→ WHAT YOU NEED TO DO:
1. Answer these from the article on Chennai cricket, one line each:
(a) In which decade did the M&SM Railway begin employing cricketers and hockey players?
(b) Who launched Madras United Club?
(c) In which decade did Presidency College give up its turf?
2. List every company that the article on Chennai cricket names as a present-day corporate sponsor of cricket.

---------- EXTRACT TO READ ----------

What's the new formula for Chennai?

How will the city's cricket deal with the challenge the IPL imposes on it?

V Ramnarayan
08-May-2012
Cricket in the Madras of the past was played everywhere on such empty spaces not yet swallowed up by development  •  Getty Images

Cricket in the Madras of the past was played everywhere on such empty spaces not yet swallowed up by development  •  Getty Images

The Madras-Chennai way of cricket promotion has been a pioneering if not unique model. It all started with the M&SM Railway back in the 1930s, when cricketers and hockey players were given employment to facilitate their pursuit of sport unfettered by financial insecurity. CP Johnstone, the Kent and Madras allrounder, continued this trend at Burmah Shell, where, for instance, he nourished the outstanding twin talents of cricket and hockey international-to be MJ Gopalan, whom he first employed to go round with a dipstick to petrol stations, check quality and quantity, and then cycle straight to Chepauk in his hockey shorts to a rousing welcome from his waiting fans.
Sheer love of sport and sportsmen drove the early talent-spotters of Madras to initiate this benign brand of shamateurism. Numerous companies followed suit. Standard Vacuum Oil Company or Stanvac (later Esso), Philips, Southern Railway, Integral Coach Factory, B&C Mills, the Madras Corporation, Spencer & Co. and the Postal Department either hired individual sportsmen of merit or recruited enough of them to enter teams in the local league and other tournaments. Soon the likes of Parry and Co. and State Bank of India went on a hiring binge, the two teams often delighting thousands of spectators by crossing swords in some exciting 30-over finals in the Sport & Pastime (later Hindu) Trophy. Today's corporate sponsors of cricket include India Cements, Chemplast, India Pistons and MRF.
School and college cricket was equally popular and well organised, with tournaments like Pennycuick, Tarapore, Duncan and Chettinad constantly in the headlines. PS High School of Mylapore, St. Bede's of San Thome, Don Bosco of Egmore and Madras Christian College School of Chetpet were prominent school teams with decent grounds. The University Union, Vivekananda, Presidency, Loyola, Pachaiyappa's and AM Jain, were some of the venues where intercollegiate cricket was staged, not to mention Madras Christian College in sylvan surroundings at distant Tambaram, which for a long time had the only turf wickets in the city outside Madras Cricket Club - after Presidency College on the Marina went matting, giving up its celebrated turf in the 1950s.
Unlike schools and colleges, practically the only club with its own cricket ground in the city today is the Madras Cricket Club, historically the home of Madras cricket. Even in the past, the only other city club to own a cricket ground was Madras United Club, launched by Buchi Babu Nayudu, a local aristocrat, who felt slighted by the discriminatory treatment the sahibs meted out to Indian cricketers by denying them the use of the MCC pavilion at matches at Chepauk.

---------- RECORDED INFORMATION ----------

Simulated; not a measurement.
{"formula": "Rb3AsCl6", "space_group": "P2_1/c", "property": "refractive index and optical absorption", "method": {"name": "r²SCAN+rVV10 by independent particles, moved to HSE06's gap, without excitons, local fields, phonons or spin–orbit coupling", "program": "dft", "known_error": "In our tests on 54 crystals with direct gaps over 1.2 eV, it missed the refractive index measured below the gap by 3% on average, while Abbe numbers were about a quarter too high, and absorption near the edge was often only half the measured."}, "notes": ["The onsets rest on HSE06's gap, which is too narrow in such halides, and leave out excitons, which lower a real edge and so take back part of that error. In our tests on five, that gap lay from 1.5 eV under the measured edge of absorption to 0.3 above it.", "Coordinates of k are in the reciprocal axes of the conventional cell.", "The remaining notes are on the crystal's structure and ground state.", "The gap of a halide in r²SCAN+rVV10 is typically 25 to 35% too narrow, by our tests."], "caution": "Some of these results are doubtful; see the notes after them.", "values": {"refractive_index_at_long_wavelengths": 1.81, "electronic_permittivity": 3.26, "refractive_index_at_589_nm": 1.86, "refractive_index_at_589_nm_by_polarisation": {"nearly perpendicular to the bc plane": 1.86, "at 3° from c": 1.86, "along b": 1.87}, "birefringence_at_long_wavelengths": 0.01, "birefringence_at_589_nm": 0.013, "abbe_number": 19, "onset_of_direct_absorption_at_1_per_μm_eV": 4.49, "onset_above_band_gap_eV": 0.05, "onset_of_direct_absorption_at_10_per_μm_eV": 4.58, "direct_absorption_at_589_nm_per_μm": 0, "efficiency_of_an_ideal_solar_cell_0.5_μm_thick_by_direct_absorption_percent": 0.0}, "structure": {"cell": {"a": 7.333, "b": 7.978, "c": 13.042, "beta": 124.62}, "sites": [["Rb", "2a", 0, 0, 0], ["Rb", "4e", 0.2828, 0.081, 0.7524], ["As", "2d", 0.5, 0, 0.5], ["Cl", "4e", 0.1734, 0.034, 0.2802], ["Cl", "4e", 0.2645, 0.6627, 0.0479], ["Cl", "4e", 0.4034, 0.2292, 0.0578]], "relaxed_in": "r²SCAN+rVV10", "starting_structure": "a calculated one from the Alexandria database"}, "ground_state": {"method": "r²SCAN+rVV10", "program": "dft", "energy_above_hull_meV_per_atom": 40, "magnetic_order": "none"}, "notes_on_the_results": {"notes": ["Every transition is moved up by 0.65 eV, which makes the least direct gap 4.49 eV, as in HSE06. The band gap in HSE06 is 4.44 eV, and without phonons nothing is absorbed between the two.", "The transition across r²SCAN+rVV10's least direct gap, at the zone-boundary point k = (0.5, 0, −1), is allowed: its Kane energy 2|p|²/m is 1.39 eV, as a mean over polarisations. Several states lie at each end, and the Kane energy is summed over those at one end.", "The polarisations' onsets lie close together: their spread, from where one reaches 1 per μm to where all do, is 0.03 eV.", "Up to 11 eV, the mean ε₂, smoothed by 0.1 eV, has peaks of 7.6 at 4.9 eV, 10 at 6.6 eV and 2.7 at 9.9 eV.", "Spin–orbit coupling, which is left out, narrows the band gap by 0.08 eV, and may move the onsets by as much.", "The remaining notes are on the crystal's structure and ground state.", "Learned potentials relaxed some other structures of this formula and put them higher, and DFT didn't calculate them, so one may still be lower."]}, "run_times": {"this_property": ["HSE06 single point with band energies (20 atoms, 8 k-points, bands at 6 k-points): 36 s on 16 vCPUs (Intel Xeon).", "r²SCAN+rVV10 single point with independent-particle optics (20 atoms, 36 k-points, 193 bands, k·p interpolation between the k-points): 48 s on 16 vCPUs (Intel Xeon).", "r²SCAN+rVV10 single point with independent-particle optics (20 atoms, 36 k-points, 1 k-point for the optics, 52 empty bands): 29 s on 16 vCPUs (Intel Xeon).", "Together these used 30 vCPU-minutes."]}}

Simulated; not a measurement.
{"formula": "CoGaAl2", "space_group": "Cmcm", "property": "magnetic ground state among collinear orders", "method": {"name": "r²SCAN", "program": "dft", "known_error": "On metals of V to Ni other than oxides and halides in our tests, it told rightly whether a magnet has a net moment or is an antiferromagnet in 82 of 96, made strong magnets' net moments 14% too large on average, and gave moments to 13 of 22 that have no magnetic order. Its competing phases and elements may have used one too. Put on one zero, their energies agreed within 0.13 meV per atom in nine of ten, but about one magnetic run in fifty ended in another state."}, "notes": ["The moments are spins alone, and a site's is that within a sphere whose radius is about 0.4 of its atom's shortest bond.", "r²SCAN puts the magnetic metals Cr, Fe and Co too low in energy beside many of their compounds, so one that has been made can seem unstable, most of all where that element is among its competing phases.", "r²SCAN can give a metal moments that are too large, or that the real one lacks, and can choose the wrong order."], "caution": "Some of these results are doubtful; see the notes after them.", "values": {"magnetic_order": "antiferromagnetic", "kind_of_order_is_decided_in_this_method": true, "net_moment_μB_per_formula_unit": 0.0, "site_moments_μB": {"Co": [0.59, -0.59]}, "list_of_orders": [{"order": "the ground state's order (spins opposed in all of the Co–Co pairs at 4.31 Å and none at 4.82 Å)", "energy_meV_per_magnetic_atom": -7.8}, {"order": "spins opposed in half of the Co–Co pairs at 4.31 Å and none at 4.82 Å", "energy_meV_per_magnetic_atom": -1.8}, {"order": "spins opposed in none of the Co–Co pairs at 4.31 Å and all at 4.82 Å", "energy_meV_per_magnetic_atom": -0.1}, {"order": "parallel spins", "energy_meV_per_magnetic_atom": 0}]}, "structure": {"cell": {"a": 2.981, "b": 9.181, "c": 8.095}, "sites": [["Co", "4c", 0, 0.2416, 0.25], ["Ga", "4c", 0, 0.957, 0.25], ["Al", "8f", 0, 0.3613, 0.5431]], "relaxed_in": "r²SCAN", "starting_structure": "a calculated one from the Alexandria database"}, "ground_state": {"method": "r²SCAN", "program": "dft", "energy_above_hull_meV_per_atom": 98}, "notes_on_the_results": {"notes": ["By their coarse meshes of k-points, the list's energies can be several meV off.", "Spins are parallel out to 2.98 Å, and opposed in all of the Co–Co pairs at 4.32 Å and in none at 4.83 Å. The spins form alternating (001) layers, 4.0 Å apart.", "This is the lowest state found from 13 collinear starts. The list's distances and energies, per Co, are from rougher runs with fewer k-points, on the structure relaxed from parallel spins. With the two compared states relaxed and with the full k-points, this state lies 11.1 meV per Co below parallel spins. The list leaves out further states, from +2.7 up."]}}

----------

→ RESULTS OF THE TASKS:
1.
(a) The 1930s
(b) Buchi Babu Nayudu
(c) The 1950s

2. India Cements, Chemplast, India Pistons, MRF